Apple has released a plethora of in-development software to developers in the last 48-hours, various reports are explaining.

These include the first public build of newly-announced OS, Mac OS X 10.6 Snow Leopard, Safari 4 and a brand new version of iPhone Software 2.0.

WWDC attendees have been given a top secret physical disc containing an installation of Snow Leopard. The new OS hosts many new features under the hood, but, as Apple has explained, is primarily intended as a technology release from which to build the future of the OS. Speaking to the Wall Street Journal, Apple CEO Steve Jobs explained: "We’ve added over a thousand features to Mac OS X in the last five years. We’re going to hit the pause button on new features."

This may be a white lie, as the future OS will be stable enough, equipped with hardcore features including 64-bit support, support for the ZFS file system and the capacity to handle up to 16TB of memory to be of interest to top level enterprise users. And will ship with out-of-the-box support for Microsoft Exchange 2007. Apple has committed to ship the new system, "in about a year". Reportedly, a system preference lets users decide whether to initiate 64- or 32-bit support in their install of Snow Leopard.

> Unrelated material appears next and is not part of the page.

At the DFT-r2SCAN level, the Ta-Nb-Co compound TaNbCo (#125) shows an a-axis length of 6.077 Å, a cell length c of 9.977 Å, a ρ_calc of 12.00 g/cm^3 and a nearest-neighbor distance averaged over all atoms of 2.561 Å. At the PET-MAD-S 1.6 (machine-learned potential) level, AlGa2As2P (#44) shows an isotropic shear modulus μ (Hill approximation) of 42.78 GPa, an isotropic Young's modulus in the Voigt–Reuss–Hill (VRH) scheme of 106.6 GPa, a Poisson's ratio νH in the Hill approximation of 0.246, a theoretical Vickers hardness (Hv, empirical model) of 6.459 GPa, a longitudinal acoustic velocity (polycrystalline average) of 5.394 km s⁻¹ and a polycrystalline transverse sound velocity of 3.129 km s⁻¹. According to DFT-PBEsol, Fe4NiGa5 (P4/mmm) has a heat of formation of -0.19 eV atom⁻¹. At the SevenNet-l3i5 (machine-learned potential) level, the Ta-W compound TaW2 (#65) shows an atomic volume of 16.6 Å³/atom. According to DFT-PBEsol, HfOS (#198) has an atomic volume of 15.0 Å³/atom. At the SCAN+rVV10 level, PbRuO3 (lead ruthenium oxide) (#11) shows a heat of formation of -1.15 eV atom⁻¹. According to HSE03, the Rh-Ag-Cu-Al compound RhAg2Cu2Al5 (#8) has a computed energy band gap of 0.00 eV. At the r2SCAN+D3(BJ) level, NaLiV2S4 (sodium lithium vanadium sulfide) (#164) shows a lowest zone-centre optic mode frequency (negative when imaginary) of 72.94 cm⁻¹. At the DFT-r2SCAN level, the La-Cu-In-Ga compound LaCuInGa2 (#44) shows a near-Fermi-level density of states (DOS, window half-width ≈ 0.2 eV) of 0.276 states/eV per atom. At the DFT (LDA) level, Br3F (#36) shows a hole conductivity effective mass (directional harmonic mean) of 3.195 mₑ. At the DFT-r2SCAN level, Mo2Cr2C3 (molybdenum chromium carbide) (#12) (+1.5% axial strain in the [010] direction) shows an a-axis length of 10.01 Å, a b-axis lattice constant of 3.069 Å, a cell length c of 5.070 Å, a ρ_calc of 7.386 g/cm^3, a nearest-neighbor distance averaged over all atoms of 1.996 Å and a shortest C nearest-neighbour distance of 1.952 Å. According to MACE-MPA-0 (machine-learned potential), InCoS2 (indium cobalt sulfide) (#166) (lattice parameters set to AuCoS2 values) has a C11 of 129.2 GPa, a C12 of 74.09 GPa, a C13 of 95.77 GPa and a C33 of 252.2 GPa.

Snow Leopard’s Grand Central technology is designed to facilitate developers who want to build applications that truly exploit multi-core processors. It also offers Open Computing Language (OpenCL), which lets any application use the graphics processor for non-graphics operations. Learn more about what is known about Snow Leopard here.

Safari 4 beta is available now (to developers) for Leopard, Tiger and Windows. Among other things, Safari 4 reportedly lets users save webpages as stand alone "web applications" which launch like desktop apps and is significantly faster than before.

Finally, the latest iPhone Software 2.0 build includes support for MobileMe and ushers in a few other tweaks designed to support the iPhone 3G and to meet the needs of sundry iPhone features as announced on Monday.